After I had the handle roughed out, I had to choose a design for it.  I was stuck by some brass openwork, from either scabbard or shield hardware, of contemporary Anglo-Saxon origin, which I believed I could make work with the blade profile.  I set some boundaries on the top and bottom with brass ferrules, and decided the method of ornamentation would be dremel carving. 

 I decided on an antler bolster within the ferrule, and carved a recess accordingly.  I did the same on the handle butt, although I had a less clear plan about what that was going to look like.  Now the jewelrymaking skills I gained from my short class at Maine College of Art would be put to my first true test of applicability.  Granted, none of it was really difficult jewelry-wise, but I'm glad I had the grounding in preparing, working, and finishing non-ferrous metals.

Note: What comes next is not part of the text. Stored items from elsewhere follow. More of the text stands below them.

junction between PbZrO3 and LaSc0.75Y0.25O3 on LaAl0.75Sc0.25O3(001) by an ML model of a dielectric-dependent hybrid + spin-orbit coupling (remark: this method failed a lab check) => conduction band offset of LaSc0.75Y0.25O3 with respect to PbZrO3 2.30 eV
Mg2Ge3O8 in C2/m, Al on Mg's site by ML-r2SCAN with HSE06 band edges (remark: further charges may be stable) => (+/0) donor level above the valence band 5.19 eV
trigonal MgBe3SnN4 in P3m1 by ML-r²SCAN (remark: without LO-TO splitting) => ω_max(Γ) 854 1/cm
W(110) on La2O3(0001) (A-type sesquioxide structure) by ML-r2SCAN+rVV10 (remark: this method failed a lab check) => interfacial cleavage energy 1.62 J/m2
VRh on an InAlAs2(001) substrate by ML-r²SCAN => interfacial energy γ 0.46 J/m2
rhombohedral MgSc2ZrO6 in R3 by ML-r²SCAN => effective mass of a hole (m*h) 4.4 m₀
ScNi2Si2 in I4/mmm, (102) surface by ML-BEEF-vdW, on RPBE's structures => energy of adsorption Ead of hydrogen at the BEEF-vdW level -0.31 eV
hexagonal MgFe6Cu9Pd4Rh9 in P6_3/mmc by ML-r²SCAN => formation energy -0.12 eV/atom
Ag3Sn on a 3C-SiC(110) substrate by ML-r²SCAN => interfacial energy γ 2.28 J/m2
Ca2ZrO4 in Pbam, Pm on Ca's site by ML-r2SCAN with HSE06 band edges (remark: further charges may be stable; 4f levels left out) => (+/0) donor level above the valence band 4.96 eV
Al2AsP in R3m, P on Al's site, in the growth that favours it most by ML-r2SCAN+rVV10 with HSE06 band edges (remark: further charges may be stable) => midgap formation energy 1.84 eV
monoclinic TaV5C3 in C2/m, tantalum–vanadium anti-site defect pair, charge: 0 by ML-r²SCAN => E_f (close antisite pair) 0.27 eV
rhombohedral Eu2BiC3O5I3 in R3 by ML-HSE06 => ε∞ 3.94
Sr3WN4 in P-421c, interstitial H, in the growth that favours it most by ML-r2SCAN with HSE06 band edges (remark: further charges may be stable) => midgap formation energy 0.68 eV
SrHf0.75Sn0.25O3/KTaO3 on KTa0.75Nb0.25O3(001) by an ML model of a dielectric-dependent hybrid + spin-orbit coupling (remark: this method failed a lab check) => valence band offset of SrHf0.75Sn0.25O3 with respect to KTaO3 -0.30 eV
tetragonal YPa3N6 in P-42m, carbon substituting for nitrogen by ML-r2SCAN with HSE06 band edges (remark: further charges may be stable) => (+/0) donor level above the valence band 0.71 eV
tetragonal AgAlTe2(101)/cubic Ag2O(110) heterojunction by ML-r2SCAN+rVV10 with HSE06 band edges => valence band offset of AgAlTe2 with respect to Ag2O 0.34 eV
rhombohedral Y6NbBi in R3m by ML-r²SCAN => formation energy -0.14 eV/atom
IrO2 on a ZnTe(001) substrate by ML-r²SCAN => interfacial energy γ -0.77 J/m2
trigonal Nb12Fe21Ir2Ru (11-21) in P3m1 by ML-PBEsol => work function φ 4.32 eV
monoclinic Ba7Cu15B7PdSe30 in Pm by ML-optB88-vdW => predicted energy gap 0.00 eV
AuSb2 on a Ge(100) substrate by ML-r2SCAN with HSE06 band edges (remark: this method failed a lab check) => electron injection barrier 0.61 eV
rhombohedral Cu3IrGa4 in R3 by ML-r²SCAN => predicted energy gap 0.00 eV
amorphous Si40P35S25 by ML-r2SCAN+rVV10 (remark: a learned potential made the glass) => mass per unit volume 2.46 g/cm3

Tb3GaO6 (Cmc21) by ML-HSE => electronic part of the relative permittivity (ε_el) 3.71
Sr2Zn(BO3)2 (R-3m) by ML-HSE => electronic part of the relative permittivity (ε_el) 3.09
Ba3Tc2O8 (R-3m) by ML-HSE => electronic part of the relative permittivity (ε_el) 3.88
TlPaSe₃ (R3̄, #148) by ML-HSE06, on the structure from r²SCAN+rVV10 => ion-clamped dielectric constant from the HSE06 hybrid functional 7.61
GdOBr (P4/nmm) by ML-HSE => electronic part of the relative permittivity (ε_el) 4.08
molybdenum trioxide (P1̄, #2) by ML-r²SCAN => electronic part of the relative permittivity (ε_el) 5.25
Al₄Bi₂B₃NO₁₂ (P4mm, #99) by ML-r²SCAN+U and PBEsol+U => electronic part of the relative permittivity (ε_el) 4.09
Ca₃NbInSb₃Ru₃O₂₁ (P1̄, #2) by ML-HSE => electronic part of the relative permittivity (ε_el) 5.17
hafnium pyroarsenate (C2, #5) by ML-HSE => electronic part of the relative permittivity (ε_el) 3.01
La₇Tb₂NdAl₂Se₆O₁₂ (P1̄, #2) by ML-r²SCAN => high-frequency dielectric constant ε_∞ (r2SCAN) 5.37
trigonal cesium bismuth bromide by ML-HSE => electronic part of the relative permittivity (ε_el) 3.82
NaGaTe₂ (P4̄m2, #115) by ML-HSEsol => electronic part of the relative permittivity (ε_el) 6.64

Compound  Method  Remark  Estimated Tauc bandgap E$_g$ [eV]
amorphous Ta-La-Hf-O (cation ratio Ta:La:Hf = 43:31:26)  ML-r2SCAN with HSE06's shift  a learned potential made the glass; this method failed a lab check  5.02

Predictions of a model fitted to DFT for possibly hypothetical materials

At the ML-r²SCAN+rVV10 level, GePSe2 [Pmmm, orthorhombic] shows an interband ε2 (0.5 eV) of 22.2.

* Cu3PO4 (copper(I) phosphate) (#164): ML-r²SCAN effective mass of electrons 0.70 m0
* C8H2O4Cl4 (#14): ML-r²SCAN+rVV10 effective mass of electrons 4.3 m0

A fitted model's guesses.

CuNiSe2 (P-3m1) by ML-r²SCAN → universal anisotropy index 0.30
AgBiSnSe$_{4}$ (R3m, #160) by ML-r2SCAN+rVV10 → volume 27.0 Å³/atom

Within ML-DFT-HSE06, Dy substituting for Sr in tristrontium tungstate (R-3, rhombohedral) (remark: further charges may be stable; 4f levels left out) is found to have a charge-state transition level (+/0) referenced to the VBM of 3.9 eV.
Zr on Sc's site in Sr3Sc2O6 (I4/mmm) was studied in ML-DD-RSH-CAM (remark: further charges may be stable), where its charge-state transition level (+/0) referenced to the VBM equals 4.7 eV.
Within ML-r2SCAN with HSE06 band edges, Si on Ga's site in Ga3AlAs4 (P-43m) (remark: further charges may be stable) is found to have a charge-state transition level (+/0) referenced to the VBM of 1.7 eV.
Cl substituting for O in C<sub>14</sub>H<sub>13</sub>N<sub>5</sub>O<sub>5</sub> (P-1, triclinic) was studied in ML-r2SCAN+rVV10 with HSE06 band edges (remark: further charges may be stable), where its charge-state transition level (+/0) referenced to the VBM equals 0.9 eV.
Within ML-r2SCAN+rVV10 with HSE06 band edges, F on S's site in AgScP2S6 (P-31c) (remark: further charges may be stable) is found to have a charge-state transition level (+/0) referenced to the VBM of 1.3 eV.
Al substituting for Mg in magnesium telluride (F-43m, cubic) was studied in ML-DFT-HSE06 (remark: further charges may be stable), where its charge-state transition level (+/0) referenced to the VBM equals 2.9 eV.
Within ML-r2SCAN with HSE06 band edges, Bi substituting for Pb in ordered PbZr<sub>0.2</sub>Ti<sub>0.8</sub>O<sub>3</sub> (Cmm2, orthorhombic) (remark: further charges may be stable) is found to have a charge-state transition level (+/0) referenced to the VBM of 3.0 eV.
Si substituting for Al in ordered In<sub>0.75</sub>Al<sub>0.25</sub>As (P-43m, cubic) was studied in ML-DFT-HSE06 (remark: further charges may be stable), where its charge-state transition level (+/0) referenced to the VBM equals 1.1 eV.
Within ML-DFT-HSE06, a native O interstitial in Sc<sub>3</sub>InO<sub>6</sub> (R-3, rhombohedral) (remark: further charges may be stable) is found to have a charge-state transition level (+/0) referenced to the VBM of 0.8 eV.
Within ML-r2SCAN with HSE06 band edges, Br substituting for S in LiGaSiS<sub>4</sub> (I-4, tetragonal) (remark: further charges may be stable) is found to have a charge-state transition level (+/0) referenced to the VBM of 2.9 eV.
Within ML-r2SCAN+rVV10 with HSE06 band edges, a native As interstitial in InAsSe<sub>3</sub> (C2/m, monoclinic) (remark: further charges may be stable) is found to have a charge-state transition level (+/0) referenced to the VBM of 0.8 eV.
Cl substituting for Se in Sc<sub>10</sub>Se<sub>19</sub> (P4<sub>2</sub>/n, tetragonal) was studied in ML-DFT-HSE06 (remark: further charges may be stable), where its charge-state transition level (+/0) referenced to the VBM equals 1.0 eV.
Cr on In's site in AgCd2InS4 (I-42m) was studied in ML-r2SCAN+rVV10 with HSE06 band edges (remark: further charges may be stable), where its charge-state transition level (+/0) referenced to the VBM equals 0.8 eV.
Nd on Ag's site in AgZn2GaSe4 (I-42m) was studied in ML-DFT-HSE06 (remark: further charges may be stable; 4f levels left out), where its charge-state transition level (+/0) referenced to the VBM equals 1.8 eV.
Within ML-r2SCAN with HSE06 band edges, Al substituting for Be in ordered BeGe<sub>0.5</sub>Si<sub>0.5</sub>As<sub>2</sub> (I-4, tetragonal) (remark: further charges may be stable) is found to have a charge-state transition level (+/0) referenced to the VBM of 1.2 eV.
Within ML-DFT-HSE06, a native Ga interstitial in InGaO<sub>3</sub> (P6<sub>3</sub>/mmc, hexagonal) (remark: further charges may be stable) is found to have a charge-state transition level (+/0) referenced to the VBM of 3.3 eV.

1. C₁₈H₂₆N₄O₁₀Re₂ [P1̄, #2]: ML-r2SCAN+rVV10 splitting of the top two valence bands 0.015 eV
2. K₂PbMg₃O₆ [C2/m, #12]: ML-r²SCAN splitting of the top two valence bands 0.013 eV
3. Na₃Tl(BO₃)₂ [P1̄, #2]: ML-r²SCAN splitting of the top two valence bands 0.048 eV
4. Mg(OH₃)₂Se₄ [C2/c, #15]: ML-r2SCAN+rVV10 splitting of the top two valence bands 0.040 eV
5. MgB₂S₄ [R3̄m, #166]: ML-r²SCAN splitting of the top two valence bands 0.008 eV
6. C₁₁H₁₃BrO₃ [C2, #5]: ML-r2SCAN+rVV10 splitting of the top two valence bands 0.012 eV
7. SrGa2Te4 [P6322]: ML-r²SCAN splitting of the top two valence bands 0.003 eV
8. Sr₄MgAu₂O₈ [I4/mmm, #139]: ML-r²SCAN splitting of the top two valence bands 0.073 eV
9. K₃DySi₂O₇ [P6₃/mcm, #193]: ML-r²SCAN splitting of the top two valence bands 0.003 eV
10. K₄IrCuSn₉ [I4mm, #107]: ML-r2SCAN+rVV10 splitting of the top two valence bands 0.050 eV
11. GeSSe [P-4]: ML-r²SCAN splitting of the top two valence bands 0.218 eV
12. Tl₅H₃BrN₂O₂ [P2₁/c, #14]: ML-r2SCAN+rVV10 splitting of the top two valence bands 0.016 eV
13. C₁₃H₁₀IMo₃O₃ [P1̄, #2]: ML-r2SCAN+rVV10 splitting of the top two valence bands 0.140 eV
14. RbNaHfCl₆ [P1̄, #2]: ML-r2SCAN+rVV10 splitting of the top two valence bands 0.001 eV
15. BiRhTeO₆ [P3̄1c, #163]: ML-r²SCAN splitting of the top two valence bands 0.056 eV
16. Rb₂MoS₄ (dirubidium tetrathiomolybdate) [P3₁21, #152]: ML-r2SCAN+rVV10 splitting of the top two valence bands 0.005 eV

# Learned estimates of DFT results (not simulated directly)

With ML-r2SCAN, we obtain for Si(110) covered by HfW2, with segregated O an interface energy of -0.7 J/m².
Calculations on Ni3Ge on N-terminated diamond(110) with ML-r2SCAN yield an interface energy of 5.1 J/m².
Calculations on HfSn on Si(110), with segregated S with ML-r2SCAN yield an interface energy of 0.1 J/m².
Calculations on CdSe(000-1) covered by NbPt2 with ML-r2SCAN yield an interface energy of 1.2 J/m².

Neural-network predictions (not simulated directly):

ML-r²SCAN, quasi-harmonic to first order run on Ru2ZrGa (space group Fm-3m) finished: mean linear thermal expansion coefficient at 300 K from r2SCAN = 8.5 10⁻⁶/K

Properties predicted by machine learning for materials that may not exist (not first-principles results):

Task: estimate the ML-r2SCAN+rVV10 result for amorphous Zn-Ga-In-O (cation ratio Zn:Ga:In = 56:30:14) (remark: a learned potential made the glass).
Answer: average coordination number of the cations 4.45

A fitted model's guesses for real and hypothetical materials (not calculations):

ML-r2SCAN+rVV10 with HSE06 band edges run on P4/mmm MnPd(001) on Pnnm PtO2(010) (remark: this method failed a lab check) finished: ΦBn = 0.97 eV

# Properties predicted by machine learning (not simulated directly)

ML-DFT-r2SCAN run on tetragonal Al4Hg3Ge (#123), (111)-oriented surface finished: work function Φ = 4.20 eV
ML-r2SCAN+rVV10 run on orthorhombic Ti13Fe3 (#38) finished: ΔE_f = 0.00 eV per atom
ML-DFT-r2SCAN run on melt-quenched amorphous Al-doped Ta2O5 (8 cation % Al) (remark: a learned potential made the glass) finished: static dielectric constant = 17.4
ML-DFT-r2SCAN run on monoclinic RaGa4O7 (#15) finished: isotopically pure average lattice thermal conductivity at 300 K (r2SCAN, BTE) = 4.2 W/(m·K)
ML-DFT-r2SCAN run on cubic Zr2TcAu (#225) finished: predicted energy band gap = 0.00 eV
ML-DFT-r2SCAN run on orthorhombic MgAl2GeN4 (#31), neutral V_N center, under nitrogen-rich conditions finished: formation energy = 4.81 eV
ML-r2SCAN with HSE06 band edges run on Y5Sn3 on Si(001), with segregated Ag (remark: this method failed a lab check) finished: φ_Bn = 0.16 eV
ML-r2SCAN+rVV10 run on amorphous Al42Sr38B20 oxynitride with 10% N (remark: a learned potential made the glass) finished: energy of formation ΔE_f = -2.94 eV per atom
ML-r2SCAN+U run on cubic Sr4Al3Cr6In2O20 (#227), temp. 300 K finished: isotopically pure lattice thermal conductivity = 5.3 W/(m·K)
ML-DFT-r2SCAN run on rhombohedral Cu3Be8Al (#160) finished: ħω_p = 4.91 eV
an ML model of a dielectric-dependent hybrid+SOC run on AgSbO3/BiAlO3 heterostructure, (001) orientation, at the in-plane lattice constant of SrTiO3 (remark: this method failed a lab check) finished: valence band offset E_v(AgSbO3) − E_v(BiAlO3) = 0.08 eV
ML-r2SCAN+rVV10 with HSE06 band edges run on tetragonal CuGaSe2(110) with a cubic BaS(100) overlayer finished: valence band offset E_v(BaS) − E_v(CuGaSe2) = -1.08 eV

## Br2 Cu2 O4 Sr3 (space group I4/mmm, tetragonal)
ML-r2SCAN+rVV10 results
atomic volume: 17 Å3/atom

C₁₂H₁₀S₂ (space group #14) / ML-r²SCAN / electronic band gap at the r2SCAN level without SOC: 3.01 eV
TlPt₃O₄ (space group #225) / ML-r²SCAN / electronic band gap at the r2SCAN level without SOC: 0.94 eV
CsInBr₄ (space group #14) / ML-r²SCAN / electronic band gap at the r2SCAN level without SOC: 3.51 eV
Mn₃Fe₆Te₂Se₆S (space group #9) / ML-r²SCAN / electronic band gap at the r2SCAN level without SOC: 0.53 eV
Sr2BiTaO6 (space group Fm-3m) / ML-r²SCAN / electronic band gap at the r2SCAN level without SOC: 2.80 eV
Mn₂SnHgCl₁₀ (space group #71) / ML-r²SCAN / electronic band gap at the r2SCAN level without SOC: 1.70 eV
KYAs2O7 (space group P21/c) / ML-r²SCAN / electronic band gap at the r2SCAN level without SOC: 4.68 eV
Ge(SeO₃)₂ (space group #14) / ML-r²SCAN / electronic band gap at the r2SCAN level without SOC: 4.89 eV
K₂BeSiSe₄ (space group #70) / ML-r²SCAN / electronic band gap at the r2SCAN level without SOC: 2.92 eV
CsDy₂Cl₇ (space group #62) / ML-r²SCAN (remark: 4f levels left out) / electronic band gap at the r2SCAN level without SOC: 4.95 eV
double perovskite K₂LiInF₆ / ML-r²SCAN / electronic band gap at the r2SCAN level without SOC: 6.55 eV
Y₂BaO₆ (space group #162) / ML-r²SCAN / electronic band gap at the r2SCAN level without SOC: 3.54 eV
CaNb₂O₃(AsO₄)₂ (space group #15) / ML-r²SCAN / electronic band gap at the r2SCAN level without SOC: 3.24 eV
ordered ZnI₀.₅Cl₁.₅ (space group #25) / ML-r²SCAN / electronic band gap at the r2SCAN level without SOC: 2.68 eV
Ba4Nb2O9 (space group P63/m) / ML-r²SCAN / electronic band gap at the r2SCAN level without SOC: 4.12 eV
BeMnSe₂ (space group #122) / ML-r²SCAN / electronic band gap at the r2SCAN level without SOC: 2.45 eV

I used a simple design for the first bolster that made a good tutorial: brass, rolled to thickness, cut and filed to size, chiseled with lines, soldered, cleaned up, and tight-fit.  It looked good, but the antler bolster had become so thin on the ends of the tang-hole that I decided to hold it down with brass tacks.  It was very helpful that Petr had a high-quality rolling mill for non-ferrous sheet and wire.  It was awesome to see him melt down his silver scrap in a small crucible, cast it into a flat, rectangular ingot, roll out the casting into sheet, and cut it into wire.  You only need a few tools and ingenuity, but these allow a lot of control and an incredible lack of waste in jewelrywork.

For the butt-cap of the handle I wanted matching lines with the lower ferrule.  I also wanted a brass ring hammered out of a piece of squared wire and twisted together at the ends  (one of Petr's signature accents).  I debated a few ways of attaching it and ended up looping it through a strap riveted inside the handle.  But before I could do that, I had to solder a cap onto the butt-end ferrule.

While I'm not ecstatic about the work I did on this particular handle, it definitely set the stage for me to expand my work on the next three.  Soldering, chiseling, hammering to shape, predicting fit and cutting accordingly: these were the skills that I knew I would need to improve, and I relished the challenge. Developing my technique with the dremel, of course, was the great task of my experimentation, being generally familiar with every other tool I used, and it was really only an introduction; once I get one I'm going to just have to put in the hours to get proficient at it. 

This was just the beginning of my introduction to Petr's vast array of skills and deep-running artistic sense, and it's obviously revolutionary for my work.  I can only continue to pay it the homage it deserves in bettering my own skills and sense, just as Petr does for the great unnamed artists of the past.